An ordinary Catholic and a science fiction and fantasy fan.

Monday, July 14, 2003

"At the rising of the sun and in the evening,/We will remember them"



This Washington Post story about two soldiers named Ikins made me cry like a baby.



It's hard for people who haven't done historical or genealogical research to understand just how deep a bond one can feel for the dead, or even for the living, if you're going through someone's papers. You feel as if you'd known the person all your life -- as if you'd been the person, or at least could see through their eyes.



I remember how odd the modern world used to look when I'd spent all day in the 1930's back in the archives of the museum where I interned one summer. When I went to see The Rocketeer, suddenly everything looked right. I'd never been any good at aircraft recognition; but because I'd been immersed in aviation for several months, I could recognize the models of airplanes as easily as I could tell apart Queen Anne's lace from milkweed. It was wonderful and fun. But then, I got down to the end of the papers. World War II came; and my subject was a Quaker. Then the war ended, and things got tighter and tighter, and she was dating the wrong boyfriend and seeing a shrink who prescribed huge amounts of Valium. She dutifully wrote down her dreams, and they were mostly nightmares. She suffered injuries in a plane crash (someone else was piloting, unfortunately for her) which left her an invalid. And then....

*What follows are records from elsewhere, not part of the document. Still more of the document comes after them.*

According to DFT (PBEsol), C₂Nb₃W (Cm) has a cell volume per atom of 13 A^3/atom.
According to PET-MAD-S 1.6 (machine-learned potential), B2 LiMg (Pm3̄m) has a cell volume per atom of 20 A^3/atom.
According to DFT (PBEsol), YBiAlN3 (Imm2) (at 4 GPa) has a cell volume per atom of 13 A^3/atom.
According to DFT (PBE), AgF₃Zn (Cmcm) (external pressure of 16 GPa) has a cell volume per atom of 11 A^3/atom. As measured, AgF3Zn (Pm-3m) at ambient pressure has a volume of 11.77 Å³/atom (diffraction).
At the PET-OMat-S (machine-learned potential) level, NbSi₄Ti (F222) shows a cell volume per atom of 14 A^3/atom.
According to SevenNet-l3i5 (machine-learned potential), O₅SnW (Pmn2₁) (external pressure of 3 GPa) has a cell volume per atom of 14 A^3/atom.
At the DFT (PBEsol) level, HfO₄Sn (P4̄m2) (external pressure of 5 GPa) shows a cell volume per atom of 11 A^3/atom.
At the PBE+D3(BJ) level, W4SeS7 (Cm) (-2% biaxial strain in the (100) plane) shows a cell volume per atom of 17 A^3/atom.
According to r2SCAN meta-GGA, zinc-blende GaSb (F-43m) has a cell volume per atom of 29 A^3/atom.
At the r2SCAN meta-GGA level, FeNi₃Si₈ (Cmmm) shows a cell volume per atom of 13 A^3/atom.
According to DFT (PBEsol), LiBi (P4/mmm) has a cell volume per atom of 23 A^3/atom.
According to MACE-MPA-0 (machine-learned potential), Lu₂O₃ (R3̄c) has a cell volume per atom of 14 A^3/atom. Experimentally, Lu2O3 (I213) has a volume of 13.94 Å³/atom (diffraction).
At the PET-MAD-S 1.6+D3(BJ) (machine-learned potential) level, Bi₃SeTe₂ (P3m1) ((0001) plane strained biaxially by -2.4%) shows a cell volume per atom of 33 A^3/atom.
According to DFT (PBEsol), layered perovskite Nb₂O₇Sr₂ (Cmc2₁) ((100) plane strained biaxially by -1.5%) has a cell volume per atom of 13 A^3/atom. Measurements on unstrained Nb2O7Sr2 (Cmc21) find a volume of 13.58 Å³/atom (diffraction).
At the DFT (PBEsol) level, AuCo₂Cu₃Sn₆ (P312) shows a cell volume per atom of 18 A^3/atom.
According to SevenNet-l3i5 (machine-learned potential), GaN₈Sc₆Y (Pm) has a cell volume per atom of 12 A^3/atom.
According to PET-OMat-S (machine-learned potential), CrF3 (R-3c) has a cell volume per atom of 13 A^3/atom.
At the r2SCAN meta-GGA level, SnGeSi2O8 (C2) (+1.6% uniaxial strain along [100]) shows a cell volume per atom of 15 A^3/atom.
At the DFT (PBEsol) level, Cu₂O (R3̄m) (+2.4% [11̄00] uniaxial strain) shows a cell volume per atom of 20 A^3/atom. In experiments on unstrained Cu2O (Pn-3m), the volume is 12.96 Å³/atom (diffraction).
According to PET-OMAD-S (machine-learned potential), GeSi₁₄Sn (P4̄2m) (+1.5% [001] uniaxial strain) has a cell volume per atom of 21 A^3/atom.
At the PET-OMat-S (machine-learned potential) level, AlAsGaP (Cm) shows a cell volume per atom of 22 A^3/atom.
At the r2SCAN+D4 level, CeO₆Th₂ (Immm) (+1.6% [001] uniaxial strain) shows a cell volume per atom of 14 A^3/atom.
According to DFT (PBEsol), HfNbCN (R3m) (+3% biaxial strain in the (0001) plane) has a cell volume per atom of 12 A^3/atom.
According to DFT (PBEsol), HfNbO₆Pb₂ (P4/mmm) ((001) plane strained biaxially by -1.5%) has a cell volume per atom of 13 A^3/atom.
At the DFT (PBEsol) level, AgCo₆Ni (P6̄m2) shows a cell volume per atom of 11 A^3/atom.
According to r2SCAN+D3(BJ)-ATM+SOC, InGaAl2N4 (P-6m2) (at 4 GPa) has a cell volume per atom of 11 A^3/atom.
At the MACE-MPA-0 (machine-learned potential) level, Fe2CoPdNi4 (C2/m) (-1.5% uniaxial strain along [010]) shows a cell volume per atom of 12 A^3/atom.
According to DFT (PBEsol), Hf₅N₆Ti (P2/m) has a cell volume per atom of 11 A^3/atom.
According to DFT (PBEsol), HfN₂W (P6̄m2) has a cell volume per atom of 11 A^3/atom.
According to DFT (PBE), B2 AlCo (Pm3̄m) has a cell volume per atom of 12 A^3/atom.
According to EAM (force field), FeNi (Pm3̄m) has a cell volume per atom of 11 A^3/atom. In the lab, FeNi (P4/mmm) shows a volume of 11.49 Å³/atom (diffraction).
At the EAM (force field) level, Al₁₀MoW (P312) shows a cell volume per atom of 17 A^3/atom.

Within optPBE-vdW, the neutral F self-interstitial in LiVF4 [#65] (24 atoms/cell) is found to have a density of electronic states g(E) within roughly 0.4 eV on either side of the Fermi level of 0.328 states/eV per atom, a spin polarization near the Fermi level of 99.98 %, a M_tot per cell of 7 μ_B and a largest on-site spin moment of 1.686 μ_B.
the (100) ordered Ga0.5Al0.5As surface [#44] (film thickness 9.3 Å) was studied in HSE06 hybrid DFT, where its computed energy band gap equals 0.3 eV.
Within HSE06 hybrid DFT, the (110) Y3Au4Ga2 surface [#12] (film thickness 8.2 Å) is found to have a computed energy band gap of 0.0 eV.
the (10-10) Ca2Cu3Zn surface [#194] (film thickness 13.8 Å) was studied in WC, where its density of electronic states g(E) within roughly 0.2 eV on either side of the Fermi level equals 0.532 states/eV per atom.
Within DFT-LDA, KAgF3 [Pnma] is found to have a density of electronic states g(E) within roughly 0.4 eV on either side of the Fermi level of 0.281 states/eV per atom.
the (010) Nb2TiC3 surface [#12] (film thickness 14.0 Å) was studied in HSE06 hybrid DFT, where its electron work function equals 3.7 eV.
Within r2SCAN meta-GGA, the (110) Co2Pt surface [#139] (film thickness 9.3 Å) is found to have a density of electronic states g(E) within roughly 0.2 eV on either side of the Fermi level of 0.816 states/eV per atom, a spin polarization near the Fermi level of -54.98 % and a largest on-site spin moment of 2.157 μ_B.
Within HSE06 hybrid DFT, the (100) LaIr2B2C surface [#139] (film thickness 7.7 Å) is found to have a density of electronic states g(E) within roughly 0.2 eV on either side of the Fermi level of 0.254 states/eV per atom.
The (110) surface of InGaSb2 [I-42d] (6.7 Å film) was studied in HSE06 hybrid DFT, where its E_vac − E_CBM equals 4.3 eV.
Within DFT (PBEsol), the (100) Hf3Si2 surface [#127] (film thickness 14.0 Å) is found to have a γ_surf of 2.6 J/m2.
Ba2ThCu2S5 [#12] was studied in r²SCAN+SOC (remark: doubtful: it includes the strain energy of another functional's geometry), where its enthalpy of formation equals -1.8 eV atom⁻¹.
Within DFT-LDA, a neutral vacant Hf site in Hf2Zr5C7 [#166] (42-atom supercell, elemental reference states) (remark: doubtful: it includes the strain energy of another functional's geometry) is found to have a defect formation energy of 10.1 eV.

Well, some of her papers are somewhere else. Some of her papers were destroyed. I prefer to think that she died of an accidental overdose, and with what that quack was prescribing, it would have been easy. But I found myself grieving for a woman I'd never met as if she were my best friend in the world.



When her one surviving brother came to visit, I couldn't face him, frankly. My job had taken me as deep into his sister's and his family's business as any human can go who wasn't there to live through it. I don't know how biographers can bear to go through with such an intimate process in public.



And yet...we all have stories, and they all deserve to be told.